A Chequer-Board of Nights and Days

The Malignant Effects Of Being Granted A Quasi-Monopoly

Posted by Pejman Yousefzadeh on Sun Apr 27, 2008 at 04:22:07 PM EST

The BBC is a taxpayer funded service in Great Britain. To get Beeb service, one must pay the necessary tax or else, one's television watching is curtailed, to say the least. And what are the effects of this quasi-monopoly status?

Well, this:

Last Sunday wasn't the most eventful one in world history. But it wasn't short of news either. In the United States, the Democratic infighting takes a dramatic new twist with Senator Obama's guns-and-religion gaffe. In Britain, there was open talk of Labour disenchantment with Gordon Brown, the party's prime minister. In Italy, a general election looked likely to bring Europe's most colourful politician to power. In Africa, regional leaders chose to sit on their hands as Robert Mugabe's thugs clubbed their way to keeping him in power, yet again. Food riots in Haiti symbolised the soaring price of the world's basic grains. In Washington, top officials of the seven leading economies gave grim warnings about the credit crunch.

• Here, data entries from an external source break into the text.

Simulation summary

WN₂ [R3̄m, rhombohedral] / HSE03 / elastic Debye temperature: 376.4 K
Hf₂GaC [R3m, rhombohedral] / r2SCAN / elastic Debye temperature: 397.6 K
Ba₄Se₃ [R3̄m, rhombohedral] / r2SCAN / elastic Debye temperature: 149.9 K
BaSn₂Te₃ [P3̄m1, trigonal], 33% unlike-species pairs, P3m1 ordering / PET-OMAD-S (machine-learned potential) / elastic Debye temperature: 185.6 K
Simulation summary

rock-salt titanium(III) nitride (Fm-3m), neutral O interstitial defect (O_{i}), 32 atoms per supercell by PBEsol (remark: doubtful: the k-mesh, or the interpolation on it, may be too coarse) => density of states within about 0.4 eV of the Fermi level 0.409 states/eV per atom
SnTi3S8 (P-3m1) by PBE+rVV10L => density of states within about 0.4 eV of the Fermi level 0.203 states/eV per atom
AlVC2 (P3m1), Mo substituting for V (4-fold site), 1 in 8 by PBE => density of states within about 0.4 eV of the Fermi level 0.343 states/eV per atom
Nb4WCN4 (P3m1), neutral Nb vacancy (site 2 of 4), 40-atom cell by r2SCAN+rVV10 => density of states within about 0.4 eV of the Fermi level 0.145 states/eV per atom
Computed values

| Compound | System | Functional | Remark | C_Q (e²qQ/h) of ⁶⁷Zn [MHz] |
|---|---|---|---|---|
| InGaZnO₄ in the amorphous phase | Zn atom (bonded to 5 O; 2.66 Å from the defect) at interstitial H (charge -1; as a hydroxyl; nearest metals Ga at 2.3 Å, Ga at 2.4 Å, Zn at 2.4 Å, In at 2.6 Å and Zn at 2.7 Å) | HSE06 on r²SCAN geometries | such values missed their lab check; a learned potential made the glass; it may ionize in a larger cell; metals trap two of the electrons, and in HSE06 such forms are almost never as stable as charge +1; includes a lasting rearrangement of the glass | 22.7 |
r²SCAN with a full core hole predicts that an O atom (neighbours Ga at 1.81 Å (which has 4 O), Zn at 1.96 Å (4 O), Zn at 1.96 Å (4 O); 2.81 Å from the defect) at an O vacancy (charge 0; the missing O was bonded to 1 In, 1 Ga and 2 Zn; nearest metals In at 1.7 Å, Ga at 1.7 Å, Zn at 2.4 Å, Zn at 2.8 Å and In at 3.6 Å) in amorphous InGaZnO4 (remark: such values missed their lab check; a learned potential made the glass) has a ΔE_onset (O K-edge XAS, relative to the same atom without the defect) of -0.45 eV and an O K-edge XANES centroid shift (same atom, with defect minus without) of 0.46 eV.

{"formula": "tetragonal Fe2KAs2", "sg": "I4/mmm, #139", "xc": "AM05", "electronic DOS in a window of about ±0.2 eV centered on the Fermi energy [states/eV per atom]": 0.890, "spin polarization near EF [%]": -66.80, "largest atomic spin magnetic moment [μ_B]": 0.845}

First-principles data

DFT (r2SCAN) gives CsTl5O8 (C2/m) a cell volume per atom of 17 Å³ per atom.
DFT (r2SCAN) gives Pd5Sn2 (Ibam) a N_4d(EF) of Pd in states/(eV·Pd atom) of 0.28, a N_5s(EF) of Sn in states/(eV·Sn atom) of 0.095 and a N_5p(EF) of Sn in states/(eV·Sn atom) of 0.46.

Simulation summary

## Cu2VTeS3 in Cm, +1.5% biaxial strain in the (001) plane
LDA results
DOS near EF (about ±0.2 eV): 0.538 states/eV per atom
Calculated properties

Crystal; Symmetry; Case; Functional; Result
GaAlNAs; Pmn2_1, orthorhombic; -; OFR2; D(E) averaged from about 0.2 eV below to about 0.2 eV above E_F 0.074 states/eV per atom
SrZn2InGa intermetallic; Imm2, orthorhombic; (100) surface plane, 8.7 Å film; MS-PBEl; D(E) averaged from about 0.2 eV below to about 0.2 eV above E_F 0.437 states/eV per atom
HfPdAgIn intermetallic; F-43m, cubic; (110) surface plane, 9.3 Å film; PBEsol; D(E) averaged from about 0.2 eV below to about 0.2 eV above E_F 0.681 states/eV per atom
VMnFeAl intermetallic; F-43m, cubic; -; rev-vdW-DF2; "D(E) averaged from about 0.2 eV below to about 0.2 eV above E_F 0.748 states/eV per atom; mean Fermi velocity ⟨v_F⟩ 2.032 10⁵ m/s; DOS spin polarization near E_F -82.04 %; maximum local spin moment 0.817 μ_B"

Computed values

r²SCAN with spin–orbit coupling predicts that magnesium selenide [I4/m, #87] has a r2SCAN gap with SOC of 3.37 eV. Experimentally, MgSe (zincblende, F-43m) has a band gap of 4.0 eV.

r²SCAN with spin–orbit coupling predicts that cesium barium rhodium hydride (CsBaRhH6) [F-43m, #216] has a r2SCAN gap with SOC of 2.96 eV.

r²SCAN with spin–orbit coupling predicts that calcium pyroselenite [Pbcn, #60] has a r2SCAN gap with SOC of 3.88 eV.

r²SCAN with spin–orbit coupling predicts that C3H7N2NaO5 [P2_12_12_1, #19] has a r2SCAN gap with SOC of 3.89 eV.

r²SCAN with spin–orbit coupling predicts that lutetium chromium hydride (Lu2CrH6) [Fm-3m, #225] has a r2SCAN gap with SOC of 0.85 eV.

r²SCAN with spin–orbit coupling gives ordered Cs0.4Rb0.6H [C2/m, #12] a r2SCAN gap with SOC of 3.07 eV.

r²SCAN with spin–orbit coupling predicts that lithium vanadium osmium silicide (LiVOsSi) [F-43m, #216] has a r2SCAN gap with SOC of 0.23 eV.

r²SCAN with spin–orbit coupling gives C13H8AgF3N4O3S2 [P-1, #2] a r2SCAN gap with SOC of 1.72 eV.

r²SCAN with spin–orbit coupling gives Bi2Ti3(PO4)6 [R3, #146] a r2SCAN gap with SOC of 2.94 eV.

r²SCAN with spin–orbit coupling gives Sr3UO2(TeO3)4 [C2/c, #15] a r2SCAN gap with SOC of 2.10 eV.

r²SCAN with spin–orbit coupling predicts that C14H12Br2O2 [P-1, #2] has a r2SCAN gap with SOC of 2.65 eV.

r²SCAN with spin–orbit coupling gives Rb2XeF8 [Imm2, #44] a r2SCAN gap with SOC of 3.32 eV.

r²SCAN with spin–orbit coupling gives zinc beryllium oxide (Zn3BeO4) [I-42m, #121] a r2SCAN gap with SOC of 2.12 eV.

r²SCAN with spin–orbit coupling predicts that InPaSe3 [Cmcm] has a r2SCAN gap with SOC of 0.77 eV.

r²SCAN with spin–orbit coupling predicts that boron monosulfide [R3m, #160] has a r2SCAN gap with SOC of 2.26 eV. As measured, BS (rhombohedral layered r-BS, R-3m) has a band gap of 3.1 eV (powder, 300 K, UV-visible absorption spectroscopy).

r²SCAN with spin–orbit coupling predicts that thallium indium chromium oxide (TlInCr2O8) [C2/m, #12] has a r2SCAN gap with SOC of 2.57 eV.

r²SCAN with spin–orbit coupling predicts that iridium tribromide [C2/m, #12] has a r2SCAN gap with SOC of 1.71 eV.

r²SCAN with spin–orbit coupling predicts that AgS3Br [P-1] has a r2SCAN gap with SOC of 1.72 eV.

r²SCAN with spin–orbit coupling predicts that SrTe2F10 [C2/c] has a r2SCAN gap with SOC of 5.54 eV.

r²SCAN with spin–orbit coupling predicts that Ac2SiI2 [R-3m, #166] has a r2SCAN gap with SOC of 0.54 eV.

r²SCAN with spin–orbit coupling gives Rb2ZrBr4Cl2 [I4/mmm, #139] a r2SCAN gap with SOC of 2.98 eV.

r²SCAN with spin–orbit coupling predicts that SiO2 [Ibam] has a r2SCAN gap with SOC of 6.44 eV. Experimentally, SiO2 (phase not stated) has a band gap of 9.0 eV (indirect).

r²SCAN with spin–orbit coupling gives BaMg3GeN4 [Cm, #8] a r2SCAN gap with SOC of 2.02 eV.

r²SCAN with spin–orbit coupling predicts that calcium copper scandium telluride (CaCuScTe3) [Pnma, #62] has a r2SCAN gap with SOC of 0.39 eV.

Simulation summary

Q: What does r2SCAN+U give for TlU<sub>2</sub>O<sub>6</sub> in Imma, No. 74?
A: The distance to the convex hull is 56 meV per atom and the D<sub>calc</sub> is 7.29 g/cm³.

Task: estimate the r2SCAN+rVV10 shifted to the HSE06 gap result for C<sub>13</sub>H<sub>16</sub>O<sub>3</sub> in P2<sub>1</sub>, No. 4.
Answer: direct absorption onset at α = 1 μm⁻¹ 4.88 eV, calculated energy difference ΔE (absorption onset minus band gap) 0.01 eV, direct absorption onset at α = 10 μm⁻¹ 5.82 eV, α at 589 nm (direct transitions only) 0.00 per μm and theoretical maximum power conversion efficiency of a 0.5 μm thick solar cell from direct absorption 0.0 %

Task: estimate the DFT (r2SCAN) result for Ti5MoGa3 in P63/mcm.
Answer: magnetisation μ<sub>0M</sub> 0.089 T and spin polarization at E<sub>F</sub> -32 %

Q: What does DFT (r2SCAN) give for TbPtSi in Pnma, No. 62?
A: The interband part of Im ε(ω) at a photon energy of 0.5 eV is 39, the interband part of Im ε(ω) at a photon energy of 0.75 eV is 25, the interband part of Im ε(ω) at a photon energy of 1 eV is 18, the interband part of Im ε(ω) at a photon energy of 1.25 eV is 18, the interband part of Im ε(ω) at a photon energy of 1.5 eV is 20 and the interband part of Im ε(ω) at a photon energy of 2 eV is 14.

So what does the British Broadcasting Corporation pick on to lead its evening television news? Five young British women have been killed in a bus crash in Ecuador.

Minute after minute--four or five, I'd guess, in a 20-minute bulletin--the report drags on, complete with (justifiably) sorrowing parents, the usual tributes (equally justified, let us trust) and the plastered-on solemnity of journalistic grief in which the BBC is now so expert. For five unlucky travellers: OK, five, at a blow, young people, on a gap-year tour bus, eager to do good, in a far-off foreign country. Yes, it's sad, but five is, on average, roughly half the number of Britons killed on British roads every day of the year.

To be sure, the article notes that other editorials rushed in as well, but this is what happens when an institution is largely protected from competition by government safeguards. It gets lazy and complacent and standards go out the window.

I like a fair amount of the BBC's coverage and Stephen Hugh-Jones does a commendable job of giving credit where it is due. Imagine how much better the BBC would be if it was actually subject to the kind of market competition that other news services must contend with as well.